[WikiEN-l] Totally unscientific investigation...

Matt Brown morven at gmail.com
Tue Nov 15 12:52:34 UTC 2005


On 11/15/05, kosebamse at gmx.net <kosebamse at gmx.net> wrote:
> As soon as they stray away from the featured article
> on the front page, or happen to run into the random pages, their impression
> will be not favorable. That's what I tried to find to out with my twenty
> random pages.

I submit that the vast majority of the truly awful pages on Wikipedia
are very hard to find without the Random Page function, because
they're very poorly linked into the site.  There are many substandard
articles on important topics, but much fewer that are utterly
horrible.

> But it IS getting in the way. I have recently spent several hours patrolling
> the newpages and recent changes, and that was a very sobering experience.

Another point of view is that it's getting in the way of only those
editors who patrol New Pages.  The flow of new pages is not so large
that we are having trouble coping, and the harm of most of these is
minimal, since they're not linked into the rest of the site.  The only
reason to patrol New Pages at all is that it's easier to weed out the
utter crap at the point of entry.

> Another thought experiment: What if we shut down new page creation for a
> year? Simply declare 2006 the year of quality improvement and accept no new
> pages until 2007.

Frankly, if we did that, I quit.  I'm sure I'm far from alone.

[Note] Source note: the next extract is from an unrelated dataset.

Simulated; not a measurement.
{"formula": "NiPd5Zn4", "space_group": "P4/mmm", "property": "magnetic ground state among collinear orders", "method": {"name": "r²SCAN", "program": "dft", "known_error": "On metals of V to Ni other than oxides and halides in our tests, it told rightly whether a magnet has a net moment or is an antiferromagnet in 82 of 96, made strong magnets' net moments 14% too large on average, and gave moments to 13 of 22 that have no magnetic order. Its competing phases and elements may have used any of our builds. Put on one zero, their energies agreed within 0.13 meV per atom in nine of ten, but about one magnetic run in fifty ended in another state."}, "notes": ["The moments are spins alone, and a site's is that within a sphere whose radius is about 0.4 of its atom's shortest bond.", "A label such as Pd2 counts that element's sites, in the structure's order.", "Plain r²SCAN's moments in the antiferromagnetic metals that we tested were about right where the measured ones are large, but 1 to 2 μB too high where those are about 2 μB or less. Plain r²SCAN also gives moments, small or large, to many metals that have no magnetic order."], "caution": "Some of these results are doubtful; see the notes after them.", "values": {"magnetic_order": "antiferromagnetic", "kind_of_order_is_decided_in_this_method": true, "net_moment_μB_per_formula_unit": 0.0, "site_moments_μB": {"Ni": [0.91, -0.91], "Pd2": [0.06, -0.06]}, "list_of_orders": [{"order": "parallel spins", "energy_meV_per_magnetic_atom": 0}, {"order": "spins opposed in half of the Ni–Ni pairs at 2.91 Å, half at 4.11 Å and none at 16.24 Å", "energy_meV_per_magnetic_atom": 12.3}, {"order": "the ground state's order (spins opposed in none of the Ni–Ni pairs at 2.91 Å, none at 4.11 Å and all at 16.24 Å)", "energy_meV_per_magnetic_atom": 13.9}, {"order": "spins opposed in 1/4 of the Ni–Ni pairs at 2.91 Å, half at 4.11 Å and none at 16.24 Å", "energy_meV_per_magnetic_atom": 24}, {"order": "spins opposed in all of the Ni–Ni pairs at 2.91 Å, none at 4.11 Å and all at 16.24 Å", "energy_meV_per_magnetic_atom": 90}]}, "structure": {"cell": {"a": 2.907, "c": 16.237}, "sites": [["Ni", "1a", 0, 0, 0], ["Pd", "1d", 0.5, 0.5, 0.5], ["Pd", "2h", 0.5, 0.5, 0.0963], ["Pd", "2h", 0.5, 0.5, 0.2966], ["Zn", "2g", 0, 0, 0.1944], ["Zn", "2g", 0, 0, 0.3981]], "relaxed_in": "r²SCAN", "starting_structure": "a calculated one from the Alexandria database"}, "ground_state": {"method": "r²SCAN", "program": "dft", "energy_above_hull_meV_per_atom": 36}, "notes_on_the_results": {"notes": ["By their coarse meshes of k-points, the list's energies can be several meV off.", "Spins are parallel out to 15.65 Å, and opposed in all of the Ni–Ni pairs at 16.24 Å and in none at 16.44 Å. The spins form alternating (001) layers, 16.2 Å apart.", "This is the lowest state found from ten collinear starts. The list's distances and energies, per Ni, are from rougher runs with fewer k-points, on the structure relaxed from parallel spins. With the full k-points, and relaxed only where that promised a gain, this state lies 11.5 meV per Ni below parallel spins. Relaxing this order promised next to no gain, so its structure is the one to which the parallel start relaxed. The list leaves out further states, from +24 up."]}}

> But we could start lifting the quality of the average article to where it belongs,
> and we would have a chance to lift our reputation beyond the "public toilet"
> image that has deservedly been bestowed upon us.

You care too much about the public image, frankly.  You hear the
complaints louder than the praise, and louder than the silent praise
of all those people who, day after day, use Wikipedia for information.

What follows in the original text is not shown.